Following the methods for two categorical variables and a quantitative response, we explore a method for analyzing data where the response is categorical, called the Chi-square test in Chapter 4. This most closely matches the One-Way ANOVA situation with a single categorical explanatory variable, except now the response variable is categorical. For example, we will assess whether taking a drug (vs taking a placebo1) has an effect2 on the type of improvement the subjects demonstrate. There are two different scenarios for study design that impact the analysis technique and hypotheses tested in Chapter 4. If the explanatory variable reflects the group that subjects were obtained from, either through randomization of the treatment level to the subjects or by taking samples from separate populations, this is called a Chi-square Homogeneity test. It is also possible to analyze data using the same Chi-square test that was generated by taking a single sample from a population and then obtaining information on the levels of the explanatory variable for each subject. We will analyze these results using what is called a Chi-square Independence test.

If the predictor and response variables are both quantitative, we start with correlation and simple linear regression models (Chapters 5 and 6) - things you should have seen, at least to some degree, previously. If there is more than one quantitative explanatory variable, then we say that we are doing multiple linear regression (Chapter 7) - the "multiple" part of the name reflects that there will be more than one explanatory variable. If the situation suggests the use of a mix of categorical and quantitative predictor variables, then we also call the models multiple linear regression models. In the situation with one categorical predictor and one quantitative predictor, we revisit the idea of an interaction. It allows us to consider situations where the estimated relationship between a quantitative predictor and the mean response varies among different levels of the categorical variable.
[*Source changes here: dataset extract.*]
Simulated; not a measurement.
{"formula": "ScNiSb", "space_group": "F-43m", "property": "point defect", "of": {"defect": "C on Sb's site"}, "method": {"name": "HSE06 supercell at one k-point, with the atoms held where r²SCAN left them after a search in PBEsol, and corrected for its size", "program": "VASP 6.6.1, with our DFT code for the band gap and the permittivities, and pydefect 0.10.1 for the correction", "known_error": "Only two deep acceptors' levels were checked, which were 0.06 and 0.13 eV deeper than measured."}, "notes": ["Charges from +1 to −1 were calculated, in a supercell of 48 atoms whose images lie 10.5 Å apart. There, at one mean-value k-point, away from Γ, VASP relaxed nine defect structures with PBEsol, and then, with r²SCAN, the best at each charge that the defect held. A relaxation stops, often at its first step in the second functional, once it is predicted to gain under 4 meV more in the first or 8 meV in the second, and that gain is counted. One that runs out of steps may have up to 50 meV left. The size correction (after Kumagai and Oba) uses a static permittivity of 21.", "This method can miss carriers that trap themselves on low-spin Co in its oxides, so it may miss one on Ni here, and a shallow level may in truth be deep.", "Only the nearest neighbours are listed, so longer bonds may be left out.", "A shallow level's depth isn't the hybrid's own, since the model takes its mass and permittivity from the study in r²SCAN."], "caution": "The crystal's structure or ground state is in some doubt; see the notes after the results.", "structure": {"cell": {"a": 6.077}, "sites": [["Sc", "4a", 0, 0, 0], ["Ni", "4c", 0.25, 0.25, 0.25], ["Sb", "4b", 0.5, 0.5, 0.5]], "relaxed_in": "r²SCAN", "starting_structure": "a calculated one from the Materials Project"}, "values": {"host_band_gap_eV": 0.39, "stable_charges": [0, -1], "transition_levels": [{"charges": "0/-1", "above_valence_band_eV": 0.02, "below_conduction_band_eV": 0.37, "kind": "shallow acceptor"}]}, "ground_state": {"method": "r²SCAN", "program": "our DFT code", "energy_above_hull_meV_per_atom": 0, "magnetic_order": "none"}, "notes_on_the_results": {"notes": ["VASP then ran HSE06 on three of the defect's structures and on the perfect cell, with the atoms held. Those are the states that were stable in r²SCAN or might become so, and the hybrid hasn't tested any other charge. The valence-band top is the perfect cell's highest level, moved by r²SCAN's step from its k-point to the true top, and the gap of 0.4 eV is HSE06's by our DFT code. These values leave out spin–orbit coupling, which narrows the ground state's gap by 0.03 eV.", "As the Fermi level rises through the gap, the defect's charge goes from 0 to −1. (0/−1) is shallow: no deeper state of its hole was found, and a hydrogen-like model with a calculated band mass of 0.69 free-electron masses binds it by roughly 0.022 eV. No positive state was found to be stable in the gap (though the crossing (+1/−1) lies only 0.11 eV inside the valence band).", "Counting from the valence-band top, the study from r²SCAN's energies, in the same gap, has (0/−1) shallow, about 0.022 eV from the valence-band top by a hydrogen-like model.", "At a charge of −1, it has 4 Ni at 2.54 to 2.60 Å and 6 Sc at 2.82 to 2.86 Å, where Sb had 4 Ni at 2.63 Å and 6 Sc at 3.04 Å.", "The remaining notes are on the crystal's structure and ground state.", "Without spin–orbit coupling, a narrow gap in r²SCAN of a compound of Sb, Te, Hg or Tl can be too wide as well as too narrow."]}, "run_times": {"this_property": ["Our DFT code, r²SCAN single point (3 atoms, 6×6×6 k-mesh): 3 s on 4 vCPUs (Intel Xeon Platinum 8488C).", "Our DFT code, HSE06 single point with band energies (3 atoms, 7×7×7 k-mesh, bands at 2 k-points): 16 s on 16 vCPUs (AMD EPYC).", "Our DFT code, r²SCAN single point with band energies (3 atoms, 7×7×7 k-mesh, bands at 4 k-points): 9 s on 4 vCPUs (AMD EPYC).", "Our DFT code, r²SCAN DFPT Γ-point phonons, permittivity and Born charges with their ground state (3 atoms, 7×7×7 k-mesh, further k-points of its own for the field's response): 14 s on 4 vCPUs (AMD EPYC).", "pydefect, finite-size charge corrections, 10 runs: 2 to 3 s each on 4 vCPUs, summing to 21 s.", "Its runs, timed or not, include those on the perfect crystal, and the semilocal search for the defect's structures."]}}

At the end of the course, you should be able to identify, perform using the statistical software R (R Core Team, 2014), and interpret the results from each of these methods. There is a lot to learn, but many of the tools for using R and interpreting results of the analyses accumulate during the semester. If you work hard to understand the initial methods, it will help you when the methods get much more complicated. All of the methods you will learn require you to carefully consider how the data were collected, how that pertains to the population of interest, and how that impacts inferences that can be made. The scope of inference is our shorthand term for remembering to think about two aspects of the study - random assignment and random sampling. One aspect of this assessment is to decide if the explanatory variable was randomly assigned to study units (allowing for causal inferences if differences are detected) or not (so no causal statements are possible). The other aspect concerns random sampling: If the data were obtained using a random sampling mechanism, then our inferences can be safely extended to the population that the sample was taken from. However, if we have random sample, our inference can only apply to the sample collected. You will often think you are done with your analysis when you get some numbers from R, but need to remember to think about the potential conclusions you can make based on the source of the data set you are analyzing. By the end of this course, you should have some basic R skills and abilities to create basic ANOVA and Regression models, as well as Chi-squared testing situations. Together, this should prepare you for future STAT courses or for other situations where you are expected to be able to do the calculations and effectively communicate interpretations for the methods discussed in this course.


1A placebo is a treatment level designed to mimic the potentially efficacious level(s) but that can have no actual effect. The placebo effect is the effect that thinking that an effective treatment was received has on subjects.

2We will reserve the term "effect" for situations where we could potentially infer causal impacts on the response of the explanatory variable which occurs in situations where the levels of the explanatory variable are randomly assigned to the subjects.